Teen Bands

From Doo Doo Butter to The Dimes, kids leave cover songs and garages behind

 "And I know what you're thinking / You still think I am crap / But you'd better listen, man / Because the kids know where it's at"

— The Jam, "In the City"

It's almost midnight, and guitarist Cley Miller looks over at guitarist and bassist Carlos and Jose Sanchez as they start their set. They're at Emo's, a 6th Street bar in Austin packed tonight with fans of indie heavyweights Sound Team. For Miller and his three pals, who make up The Dimes, opening for Sound Team is vindication of their three-year battle to be taken seriously.

Local rockers The Dimes may chill out at practice...
Daniel Kramer
Local rockers The Dimes may chill out at practice...
..but during their raucous live sets they lose everything from drumsticks...
Photos by Daniel Kramer
..but during their raucous live sets they lose everything from drumsticks...

Their crime, the sticking point to The Dimes' dream of success? Their age. The poppy Houston-based rockers started out as teen-agers and some still are — Miller, Jose Sanchez and drummer Iram Guerrero are all 19; Carlos Sanchez just turned 20.

As often as teen bands make it big in the movies, it only rarely happens in real life. Teen musicians who want to get out of the basement or garage — even if they have talent — aren't favored by club owners who already have more than enough trouble with their regular "adult" bands.

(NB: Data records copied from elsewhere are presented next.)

r2SCAN+SOC run on Sc-Rh-Au-Ag compound Sc₄RhAu₂Ag in R-3m, rhombohedral, (10-10) surface, slab thickness = 5.4 Å finished: density of states within about 0.2 eV of the Fermi energy = 0.798 states/eV per atom
PBEsol run on Hf-Ag-Zn compound Hf₂AgZn₂ in P4/mbm, tetragonal, (101) surface, slab thickness = 10.2 Å finished: density of states within about 0.2 eV of the Fermi energy = 0.799 states/eV per atom
PBEsol run on Pd-Cu-Sn compound Pd₂CuSn₄ in R-3m, rhombohedral finished: density of states within about 0.2 eV of the Fermi energy = 0.366 states/eV per atom
LDA run on Ca2Zn3Al in P63/mmc, (10-10) surface, 4.8 Å film (remark: doubtful) finished: density of states within about 0.2 eV of the Fermi energy = 0.800 states/eV per atom
PBEsol run on Y-Ir-In compound Y₂IrIn in P4/mmm, tetragonal, (110) surface, slab thickness = 4.9 Å finished: density of states within about 0.2 eV of the Fermi energy = 0.623 states/eV per atom
PBEsol run on Ir₃B₂ (iridium boride) in Fdd2, orthorhombic finished: density of states within about 0.2 eV of the Fermi energy = 0.586 states/eV per atom
r²SCAN run on Sc-Au-Zn-Ga compound Sc₂Au₄ZnGa in R-3m, rhombohedral, (11-20) surface, slab thickness = 9.2 Å finished: density of states within about 0.2 eV of the Fermi energy = 0.598 states/eV per atom
HSEsol run on Ru-Pt compound RuPt in P4/nmm, tetragonal, (110) surface, slab thickness = 3.8 Å finished: density of states within about 0.2 eV of the Fermi energy = 0.775 states/eV per atom
HSE03 run on Ca-Ni compound CaNi₂ in P6₃/mmc, hexagonal, (10-10) surface, slab thickness = 13.0 Å finished: density of states within about 0.2 eV of the Fermi energy = 0.639 states/eV per atom
PBEsol run on Mn-Fe compound Mn₃Fe in P6₃/mmc, hexagonal, (10-10) surface, slab thickness = 12.7 Å (remark: doubtful) finished: density of states within about 0.2 eV of the Fermi energy = 1.272 states/eV per atom, spin polarization P close to the Fermi level = -2.51 %, largest local spin magnetic moment μ_spin = 1.966 Bohr magnetons
HSE06 run on PtPd2Au in R-3m, (11-20) surface, 11.1 Å film finished: density of states within about 0.2 eV of the Fermi energy = 0.650 states/eV per atom
LDA run on Mn-Co-Pt-Ni compound MnCoPt₂Ni₂ in P2/m, monoclinic, (001) surface, slab thickness = 19.0 Å finished: density of states within about 0.2 eV of the Fermi energy = 1.343 states/eV per atom, spin polarization P close to the Fermi level = -1.74 %, largest local spin magnetic moment μ_spin = 3.213 Bohr magnetons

First-principles data

MnZrO3 (space group R-3, #148); r2SCAN; volume: 12.2 Å³ per atom
PtSeS (space group P3m1, #156); r2SCAN+rVV10; volume: 19.8 Å³ per atom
Task: estimate the B3LYP-D4/C-PCM result for the SiF₃–CH(SiH₃)₂ molecule in water (before any attack on the bond shown by the dash).
Answer: Si-C bond distance (bond to the leaving group) 1.813 Å

Q: What does harmonic transition-state theory on r²SCAN+rVV10//rev-vdW-DF2 give for the elementary step Mo(CH₂CHCH₂)(CH₂CHCH)* + * → Mo(CH₂CHCH₂)* + CH₂CHCH* on Mo(110) (remark: the same calculation in rev-vdW-DF2 missed its lab check on barriers; the barrier may be too low, as DFT didn't follow the whole path)?
A: The log10(k_f/s⁻¹) at 200 °C is 3.2, the log10(k_f/s⁻¹) at 300 °C is 4.9, the log10(k_f/s⁻¹) at 400 °C is 6.1 and the common logarithm of the rate constant of the back reaction in s⁻¹ per site, at 300 °C and unit coverages is 4.8.

Q: What does r²SCAN+rVV10 give for a metal-ferroelectric-metal stack of (001)-oriented P4mm BaTiO₃ and V(001) electrodes at zero bias (16 cation planes thick, ending in TiO2 below and BaO above, bcc V strained to fit the film, abrupt single-domain model, polarized away from the top interface, reached by spontaneous reversal from the opposite polarity) (remark: the same calculation in HSE06 missed its lab check; the electrode is strained by up to 5.9%; carriers spilled into the film in r2SCAN+rVV10, so barriers and fields reflect a pinned band edge, not the interface)?
A: The electron barrier height for polarization directed away from the interface is -0.43 eV, the conduction-band offset from the electrode Fermi level (P toward the interface) is -0.03 eV, the hole injection barrier at the electrode from which the polarization points away is 2.66 eV and the Schottky barrier for holes Φ_Bp (P toward the contact) is 2.25 eV.

Q: What does HSE give for vacancy-compensated Cd-doped ZrO₂ (monoclinic, P21/c) with 9.38% Cd on cation sites and 4.69% vacancies on O sites (stress-free, one quasi-random Zr29Cd3O61 cell) (remark: not checked against measurements)?
A: The mean high-frequency relative permittivity is 4.41.

Q: What does HSE give for HfRhGe (Pnma) (r2SCAN structure, axes b < a < c)?
A: The product of bulk resistivity and electron mean free path for current along a, with constant mean free path is 22.3 ×10⁻¹⁶ Ω m², the resistivity–mean free path product for transport along b, constant-λ approximation is 15.6 ×10⁻¹⁶ Ω m², the ρλ along the c axis at constant λ is 14.3 ×10⁻¹⁶ Ω m² and the ratio λ/⟨σ⟩ of mean free path to direction-averaged conductivity (constant λ) is 16.8 ×10⁻¹⁶ Ω m².

Task: estimate the r²SCAN+rVV10 + transition-state theory with a kT/h prefactor result for a Si dangling bond (backed by two C and one N) near the interface of nitrided SiO2 on 4H-SiC(11-20) (0.6 Å into the 4H-SiC from interface 2, total charge 0, reaction: Si-H + H2O → Si-OH + H2) (remark: one path at one site in one model; an end point may not be fully relaxed; not checked against measurements).
Answer: order of magnitude, log10(k/s⁻¹), of the forward rate with zero-point vibrational energy correction at 125 °C 8.4, order of magnitude, log10(k/s⁻¹), of the forward rate with zero-point vibrational energy correction at 400 °C 10.5, zero-point-corrected log10 of the reverse reaction rate in s⁻¹ at 125 °C -19.5 and zero-point-corrected log10 of the reverse reaction rate in s⁻¹ at 400 °C -6.1

Q: What does PBE0-D3(BJ)//ωB97X-D3(BJ) give for gaseous SnMeI (name: iodo(methyl)tin) (remark: not checked against measurements; probably a little low, as the bonds to iodine come out too short)?
A: The electron affinity at the fixed neutral geometry is 1.20 eV and the E(neutral) − E(anion) at the anion's equilibrium geometry is 1.41 eV.

Task: estimate the HSE result for CaGaGe (P6₃/mmc) (r2SCAN structure).
Answer: Fermi velocity averaged over the Fermi surface 5.24 ×10⁵ m/s

Task: estimate the LDA on r²SCAN+rVV10 geometries result for a substrate-free brookite-type TiO₂ film ((001) orientation, 6 cation layers) (indexed on a 9.2 × 5.4 × 5.1 Å cell, in-plane lattice relaxed, with areas as cut, bare) (remark: not checked against measurements).
Answer: surface formation energy (mean of both faces) 1.34 J m-2 and magnitude of the vacuum-level offset between the two faces 0.00 eV

Task: estimate the HISS result for an O vacancy with added NH near the interface of amorphous Al2O3 on bixbyite In2O3(001) (0.1 Å into the amorphous Al2O3 from interface 1) (remark: one site in one model; the same calculation in HSE06 missed its lab check).
Answer: E_V-referenced ε(+2/+1) of bixbyite In₂O₃ 0.87 eV and E_V-referenced ε(+1/0) of bixbyite In₂O₃ 1.76 eV

Task: estimate the GGA-PBEsol result for tetragonal Hf₀.₅Zr₀.₅O₂ (P42/nmc) with cation sites 6.25% occupied by W and 3.12% vacant as charge compensation (stress-free, one quasi-random Zr15Hf14W2O64 cell) (remark: the same calculation in r2SCAN+rVV10 missed its lab check; the tetragonal cell is distorted, and is tetragonal only on average).
Answer: ΔE relative to the polar Pca2_1 phase 16.2 meV per formula unit

Q: What does HSE give for the point defect Cu_Si in 4H-SiC (P6₃mc) (in its lowest form at each charge) (remark: not checked against measurements)?
A: The lowest eigenvalue of the elastic dipole tensor in charge state -2, with the Fermi level at the VBM (positive for lattice expansion) is 0.1 eV, the median eigenvalue of P_ij for q = -2 and E_F = E_v (positive = lattice expansion) is 6.3 eV and the P_1 in the -2 charge state for E_F = E_v (elastic dipole principal values ordered P_1 ≥ P_2 ≥ P_3, positive for dilatation of the crystal) is 14.6 eV.

Q: What does CCSD(T)//ωB97X-D3(BJ) give for the homogeneous gas reaction RuCl₂(CO)₃ + H → RuCl(CO)₃ + HCl (abstraction by H) (remark: the same calculation in ωB97M-V missed its lab check on transition metals' reaction enthalpies)?
A: The molar reaction enthalpy Δ_rH at T = 298 K is -137.1 kJ mol⁻¹.

Q: What does HISS give for near-interfacial V_O defect with one N atom added, a-SiO₂ on a-InGaZnO₄ (2.2 Å into the amorphous InGaZnO4 from interface 1) (remark: one site in one model; a metastable level in HSE06; the glass itself may hold the carrier; includes a wider rearrangement of the stack; the same calculation in HSE06 missed its lab check)?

And yet. Tonight at Emo's, the crowd is actually listening and even dancing. No one knows who The Dimes are, but they like their sound. For a young rock band, it doesn't get much better than this, at least not in Texas.

Determination and dumb luck in equal measure got them onstage tonight.

"How we got that show was basically following Sound Team around Texas," says Miller. He and the other members of The Dimes started talking to Sound Team and mentioned they played in a band. A few days later, Sound Team called and asked if they were interested in opening for Sound Team's CD release show at Emo's.

"Me and Carlos [his brother] freaked out, like, 'Oh my God, we're playing at Emo's? With Sound Team?'" says bassist Jose Sanchez.

The band had tried to play Emo's about a year and a half before and were met with little more than "Don't call us, we'll call you." They gave the booking guy a press kit, "but we think he just threw it in the trash," Guerrero says.

It was just as much the band's fault as it was the club's, Miller acknowledges. "It was a really naive thing to do; we were kind of, like, the dumb ones."

Even after the band played other shows and did well, the age factor still held them back. Guerrero says the booker at the Proletariat on Richmond loved their performance. "But she was like, 'No, you guys are way too young; I don't want to get in trouble,'" says Guerrero. "At that time we were all 16. We were all still really young."

Booking shows in Houston and Austin stayed tough. "People were like, 'Oh, young kids? No way,'" Guerrero says. Jose Sanchez agrees. "They would be like, you're in high school, you're too young."

Three years later, the band is still pretty young in relation to the Houston music scene, but nobody seems to mind. The band is nominated for four 2007 Houston Press Music Awards — Best New Act, Best Indie Rock, Local Musician of the Year and Song of the Year ("Delilah") — and they aren't the only youngsters that have recently pushed into the spotlight. And we're not talking about only those classified under punk/emo categories. Today's teen bands aren't just playing three-chord-backed, teen-angst-ridden diatribes; thanks to the Internet, young musicians are journeying outside the radio hits that confined earlier generations.

"Now you can know about so many more bands, especially through MySpace, things are becoming a lot more personal just because of the Internet," says Edwin Terrell, lead singer/guitarist of In Denmark, a post-punk-inspired rock band made up of students from Lamar High and the High School for the Performing and Visual Arts. "No one is like a slave to the record companies anymore. It's like anybody can make music."

Computers have played a big role in the teen band influx. Every band interviewed for this article had at least one member who could easily record their entire album.

So, the problem isn't how to get their music out there, it's finding an audience — other than their classmates — who will listen.


"Come have some fun, we'll be jammin' / Bring some food, but don't bring beer"

— The Kids of Whidney High,

"Let's Get Busy"

Super Happy Fun Land in the Heights has a good crowd tonight. Kids are packed into theater seats and couches and sitting on the floor listening to Rise Over Ruin — an instrumental band of Bellaire and Lamar students.

At the end of the song everyone cheers, and bassist Kevin Kendrick thanks them all for coming and announces there are two more songs left. "All these songs are going to be on our album that should be out at the beginning of the new school year."

This type of phrase is commonplace at Super Happy — the place is like a day care for teenagers. They come to play music and listen to music, and the bands don't have to pay a club owner to get the chance to get onstage. Super Happy (as it is known for short) is getting by off ticket sales. Its owner, Brian Arthur, pays the rest of his bills through an Internet business that sells jewelry and incense.